J. Larry Nichols - Chairman, CEO
As you know with the Barnett, we have a very strong position there and a lot of acreage, and a lot of potential, and we outlined that in September. Our central division team, and our team in the Fort Worth Basin have done a great job optimizing our production activity there, and moving forward with our drilling programs both in the core, which has been significant this year, and emerging in the non-core area. As John mentioned, we've had some success, continued success, with the horizontal wells in particular in Johnson county, which we've begun to see, both improved recovery and improved initial production rate, which is part of our plan going forward, to continue to move in intelligently, use the technology and our understanding to optimize the performance, and then move forward with the expansion, in particular in the non-core area. What you're seeing is partly a result of that, and the performance that our teams delivered there. Going forward, as we looked at it on a risk basis, we thought we would hold the Barnett relatively flat, as we continue to refine our drilling technology, and our completion technology and begin to ramp up our drilling activity, as John had mentioned, to something upwards toward 100 wells next year in the non-core. So, there's potential to do better than that, certainly, and we are really focused on that. We'll just see how it turns out. Right now we are confident with our current view going forward with flat production on a risk basis, should things go our way we push it harder and hopefully see improvements in that area.
Robert Morris - Analyst
How about the horizontal infills inside the core area. Are those coming in better or in line with expectations?
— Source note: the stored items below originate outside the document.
Estimates from a network trained on simulations

When a-HfSbCSe (atomic ratio Hf:Sb:C:Se = 46:16:31:7) is calculated with ML-r²SCAN (remark: a learned potential made the glass), the static dielectric constant is 19.2.
When Cd₂Nb₂O₇ (space group P2₁2₁2, no. 18) is calculated with ML-HSE, the static permittivity is 63.8.
When TiCr6P4 (space group I-43m) is calculated with ML-r²SCAN, the bulk modulus is 124 GPa.
We ran ML-r2SCAN+rVV10 with HSE06 band edges on the Nb₂CS₂/single-layer PdSe₂ contact (remark: this method failed a lab check) and found that its electron barrier is 1.73 eV.
When the R3̄c NdAlO₃(112̄0)/F4̄3m GaAs(110) heterojunction, lattice match 2 is calculated with ML-r2SCAN+rVV10 with HSE06 band edges (remark: 4f levels left out), the valence offset (film less substrate) is -3.80 eV.
When the (001) facet of InCrF₄ (space group C2/m, no. 12) is calculated with ML-r²SCAN, the ionization energy is 5.04 eV.
When Y₄Mg₈In₃Ag₇ (space group C2, no. 5) is calculated with ML-HSE, the estimated band gap is 0.00 eV.
We ran ML-r2SCAN+rVV10 on I4/mcm TlInO₂(100) with an I4/mcm CuAl₂(110) overlayer (remark: this method failed a lab check) and found that its work of separation is 1.46 J/m².
We ran ML-r2SCAN+rVV10 with HSE06 band edges on Pm3̄m FeCo(110)/Ia3̄ AgSbF₆(100) (remark: this method failed a lab check) and found that its electron barrier is 0.56 eV.
When amorphous Ga0.9Nb0.1O1.6 on GaAs is calculated with ML-r2SCAN with hybrid band edges (remark: a learned potential made the glass; this method failed a lab check), the electron barrier is 0.22 eV.
We ran ML-r²SCAN on Zn3Fe2CS8 (space group Pa-3) and found that its bulk modulus is 70 GPa.
We ran ML-r2SCAN+rVV10 on the Al(100)/single-layer PtS₂ contact and found that its unrelaxed work of separation is 0.82 J/m².
We ran ML-r2SCAN+rVV10 on C2/m CuAl(001) on Pnma GeSe(100) (remark: this method failed a lab check) and found that its work of separation is 1.20 J/m².
When the (011) facet of CuCoSnS₄ (space group Imma, no. 74) is calculated with ML-r2SCAN+rVV10, the ionization energy is 5.13 eV.
When Rh2AuSn4 (space group R-3m) is calculated with ML-r²SCAN, the plasma frequency is 5.72 eV.
We ran ML-r²SCAN on the (011̄2) facet of CuZnSeS (space group R3m, no. 160) and found that its surface energy is 0.46 J/m2.
When HfSiO₄ with a GaMg metal gate is calculated with ML-r²SCAN (remark: a learned potential made the glass), the unrelaxed work of separation is 1.29 J/m².
When BaAg₂SnS₄ (space group I222, no. 23) is calculated with ML-r2SCAN+rVV10, the estimated band gap is 0.77 eV.
We ran ML-r²SCAN on a ScCu₂Ga contact on Cd₂SeTe(110) and found that its interface energy is -0.33 J/m².
We ran ML-r2SCAN+rVV10 on C₁₁H₉F₂N₅OS (space group P1̄, no. 2) (at 300 K) and found that its isotopically pure lattice thermal conductivity is 1.52 W/(m K).
When La₃S₃GaPb₂ (space group P3̄, no. 147) is calculated with ML-r²SCAN, the plasma frequency is 2.14 eV.
When Al₂O₃ with a largely disordered Mg metal gate is calculated with ML-r²SCAN (remark: a learned potential made the glass; this method failed a lab check), the effective work function is 3.30 eV.
We ran ML-r2SCAN+rVV10 on In₂Te₅ (space group I4/m, no. 87) and found that its energy of formation is -0.31 eV/atom.
When a-Si–Sr–Zr–Al–O (20.1 at.% Si, 6.1 at.% Sr, 6.5 at.% Zr, 3.2 at.% Al and 64.1 at.% O) is calculated with ML-r2SCAN with HSE06's shift (remark: a learned potential made the glass; this method failed a lab check), the estimated Tauc gap is 5.90 eV.
We ran ML-r2SCAN+U on FrMnMo₂O₈ (space group C2/m, no. 12) and found that its estimated band gap is 1.74 eV.
When Ba4MnGe2S6F4 (space group Cmce) is calculated with ML-r²SCAN, the mean electron mass is 3.1 m_e.
When La₃TiAl₉Ga₄ (space group C2/m, no. 12) is calculated with ML-r²SCAN, the shear modulus is 50 GPa.
We ran ML-r2SCAN with HSE06 band edges on a Ta₂Si contact on N-terminated diamond(110) (remark: this method failed a lab check) and found that its electron barrier is 2.67 eV.
We ran ML-r²SCAN on S in Ru at 850 K and found that its free energy of segregation to grain boundaries is -1.63 eV.
When amorphous SiO₂/HfO₂ with a mixed-oxide dipole layer (50% Gd, 50% Sc, 3.6×10¹⁴ cations/cm²) is calculated with ML-r²SCAN (remark: a learned potential made the glass; this method failed a lab check; the HfO2 is largely crystalline), the threshold shift is -0.297 V.
When the (011) facet of AuSbS₃ (space group P2₁/c, no. 14) (from the bulk band edges) is calculated with ML-r2SCAN+rVV10, the ionization energy is 5.56 eV.
We ran ML-HSE on SrLaY₃Ge₃O₁₃ (space group P6₃, no. 173) and found that its electronic permittivity is 3.45.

J. Larry Nichols - Chairman, CEO
I think they're, basically leading our expectations as we're moving forward. We're relatively early in the program in the New York presentation we talked about them as longitudinal wells where we're drilling these infield horizontal wells. We've had some early results on a well or two that are very encouraging. We had one that was not so encouraging, but we're continuing to use that as a pilot, and as I said before, get our arms around the technology then expand that program with the opportunities we have in the core with our tremendous acreage position we have there.
Robert Morris - Analyst
Great. Thank you.
Vince White - IR
That concludes the hour, and as I said earlier, we'll be available for the rest of the day. Thank you for joining us for the call.